If you typed in a command too simple, it would give a preprogrammed response, apparently offended that you took the game for an idiot. You could look around, pick up items that it described, open and close drawers, go up and down stairs, unlock doors if you find the key, dig in the ground if you find a shovel, all through typing in actions and reading the text that came up in response.
There were at least 3 samples on the floppy disk, one an adventure on a crashed spaceship, one finding a buried treasure in a desert, and one centered around a white house (not the White House, but a house that was white.) All the samples ended just when it got interesting and advertised where to get the full games.
Edit: the whole idea of gaming on an Apple 2c seems foreign to every single person I have ever mentioned it to. Someone must have done it, because my family found 2 different computers at garage sales in the 90s that each came with stacks of games on 3 inch floppy disks. Some where educational games, I learned to type properly with one of those. Some were bootleg versions of popular games with handwritten labels. The original Maria Bros comes to mind as one of those, it was on a disk with Joust. Some were the original floppy disk from the publisher. Oregon Trail was one we spent countless hours on, and I especially liked Wings of Fury.
As someone who back then experienced symbian java/java games on my father’ and brother’ phone, I partially agree. For some reason back in 2010-2012, here on Indonesia, cheap Symbian based phone are booming. You can buy a cheap symbian phone with preloaded mp3s and some java .jar games from local phone booth. For me personally I played those java games on my brother Nokia E63 (which is fun) or my father’ Sony Ericson phone (forgot which model).

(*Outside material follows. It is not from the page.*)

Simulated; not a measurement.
{"formula": "In4As3P", "space_group": "Pmm2", "property": "point defect", "of": {"defect": "interstitial As"}, "method": {"name": "HSE06 supercell at one k-point, with the atoms held where r²SCAN+rVV10 left them after a search in PBEsol, and corrected for its size", "program": "VASP 6.6.1, with our DFT code for the band gap and the permittivities, and pydefect 0.10.1 for the correction", "known_error": "This sort of defect wasn't checked systematically, but donors' levels deeper than 0.1 eV were 0.3 eV from measured ones on average, and anion vacancies' 0.5 eV."}, "notes": ["Only its likeliest places were calculated, so a lower one may have been missed. Only the nearest neighbours are listed, so longer bonds may be left out."], "caution": "Some of these results are doubtful; see the notes after them.", "structure": {"cell": {"a": 4.264, "b": 8.531, "c": 6.032}, "sites": [["In", "1a", 0, 0, 0], ["In", "1b", 0, 0.5, 0.0151], ["In", "2h", 0.5, 0.2559, 0.4998], ["As", "1c", 0.5, 0, 0.2544], ["As", "2g", 0, 0.2536, 0.7538], ["P", "1d", 0.5, 0.5, 0.2532]], "relaxed_in": "r²SCAN+rVV10", "starting_structure": "a calculated one from the Materials Project"}, "values": {"host_band_gap_eV": 0.64, "further_charges_may_be_stable": true}, "ground_state": {"method": "r²SCAN+rVV10", "program": "our DFT code", "energy_above_hull_meV_per_atom": 2, "magnetic_order": "none"}, "notes_on_the_results": {"notes": ["Charges from +3 to −3 were calculated, in a supercell of 48 atoms whose images lie 10.4 Å apart. There, at one mean-value k-point, away from Γ, VASP relaxed 34 defect structures with PBEsol, and then, with r²SCAN+rVV10, the best at each charge that the defect held. A relaxation stops, often at its first step in the second functional, once it is predicted to gain under 4 meV more in the first or 8 meV in the second, and that gain is counted. One that runs out of steps may have up to 50 meV left. The size correction (after Kumagai and Oba) uses a static permittivity of 13.7 to 14.4 by axis, from our DFT code's perturbation theory with r²SCAN. That functional gives this crystal a direct gap of only 0.36 eV, so the permittivity is a rough one, from a coarse k-mesh that avoids the points of high symmetry.", "VASP then ran HSE06 on five of the defect's structures and on the perfect cell, with the atoms held. Those are the states that were stable in r²SCAN or might become so, and the hybrid hasn't tested any other charge. The valence-band top is the perfect cell's highest level, moved by r²SCAN's step from its k-point to the true top, and the gap of 0.6 eV is HSE06's by our DFT code.", "As the Fermi level rises through the gap, the defect's charge goes from +3 to +1, then 0. (+3/+1) lies 0.13 eV above the valence-band top and 0.51 eV below the conduction-band bottom. It takes more than one electron at once, but there the charge +2 lies 0.08 eV higher, so near that a negative U isn't shown. (+1/0) isn't settled: at a charge of 0, not every starting structure settled in the search for a distortion that traps its electron. It isn't known whether the defect can turn negative.", "Counting from the valence-band top, the study from r²SCAN+rVV10's energies, in the same gap, has (+3/+1) at 0.04 eV; (+1/0) not settled.", "At a charge of +1, it has 2 As at 2.44 to 2.49 Å and 1 In at 2.51 Å, and one In atom has moved 1.0 Å away from it. At a charge of +3, it has 4 As at 2.61 Å.", "That near the valence-band top, and at so high a charge, (+3/+1) may not lie in the gap at all, given the error of the correction for the cell's size. The search stops at a charge of +3, though the defect has more electrons to lose. So a level may be missing where the Fermi level is low.", "These further numbers aren't settled. By HSE06's own states, at +3, +2, +1, 0 and −1, (+1/0) lies 0.17 eV inside the conduction band.", "The remaining notes are on the crystal's structure and ground state.", "In r²SCAN+rVV10, a gap as narrow as this crystal's is often half the real one, or less."]}, "run_times": {"this_property": ["Our DFT code, r²SCAN single point, 2 runs (8 atoms): 10 s (54 k-points) and 20 s (180 k-points) on 4 vCPUs (AMD EPYC).", "Our DFT code, r²SCAN single point with band energies (8 atoms, 108 k-points, bands at 135 k-points): 10 s on 16 vCPUs (AMD EPYC).", "Our DFT code, r²SCAN single point with band energies, 3 runs (8 atoms, 108 k-points): from 10 s (bands at 4 k-points) to 14 s (bands at 17 k-points) on 4 vCPUs (AMD EPYC), summing to 35 s.", "Our DFT code, HSE06 single point with band energies (8 atoms, 108 k-points, bands at 3 k-points): 2.3 min on 16 vCPUs (AMD EPYC).", "Our DFT code, r²SCAN DFPT permittivity and Born charges with their ground state (8 atoms, 54 k-points): 87 s on 16 vCPUs (AMD EPYC).", "Our DFT code, r²SCAN DFPT Γ-point phonons with their ground state (8 atoms, 54 k-points): 7.7 min on 16 vCPUs (AMD EPYC).", "pydefect, finite-size charge corrections, 45 runs: 1 to 4 s each on 4 vCPUs (AMD EPYC), summing to 2.0 min.", "Its runs, timed or not, include those on the perfect crystal, and the semilocal search for the defect's structures."]}}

Java games solely responsible for me to discover Gameloft that made those knockoff mobile games (but fun given how simple it was back then).
EDIT: Perhaps due to difference how regional tecnoloical advancement back then but here earliest I got more modern phone was in 2013 when I got my own Lenovo A369i which running Android Jelly Bean. Learn myself how to root my phone to gain more of my system (back then I was first year of Middle School). Symbian phones was one of mobile era that I fond of because it was very close to my memory of being a kid.
On similar topic, Blackberry based phone was big here in Indonesia when most of higher class use Blackberry Messenger as form of chatting, never had myself a Blackberry due to how expensive they were on Indonesia
I’ve never seen a video on this, but surely someone else has heard of it.
Back in the late 2000s, early 2010s, I got a CD in a cereal box with a PC game on it. the game was I think some kind of gamified flight sim, and the interesting part is that there was a decal of a plane on top of the CD surface. On the other side of the CD, there was another game (maybe a racing game?) And it had a corresponding decal, so the CD had decals on both sides and could be inserted both ways in your player to play each game. I’ve never seen that anywhere else (2 -sided CD or CD readable surface with decals) and I remember the game actually being somewhat fun, but promotional games of the era are very often lost media.
I did a little digging and found that Nestle added CDs to their cereals! There were quite a few different titles with different labels. Maybe these links well help you find your games?
A movie called Sir Henry at Rawlinson's End, extremely surreal British Arthouse. Like an opium dream from the brain of a fox hunting aristo, part comedy part stream of consciousness spoken word poetry. The gags, puns, and quips are truely monumental. It's a gem, though not PC, you've been warned: https://youtu.be/N6W5RB50fXk?si=eYUlKqkTyyMvHz-Z
I’ve never met anyone who knows what this is, even if I sing what I remember from the theme song.
My husband is slightly older than me and he had no idea wtf I was describing. It was a late 80s/early 90s cartoon with a green long necked Dinosaur with sunglasses that performed in a band.
I had to YouTube the theme song to make him believe it was real.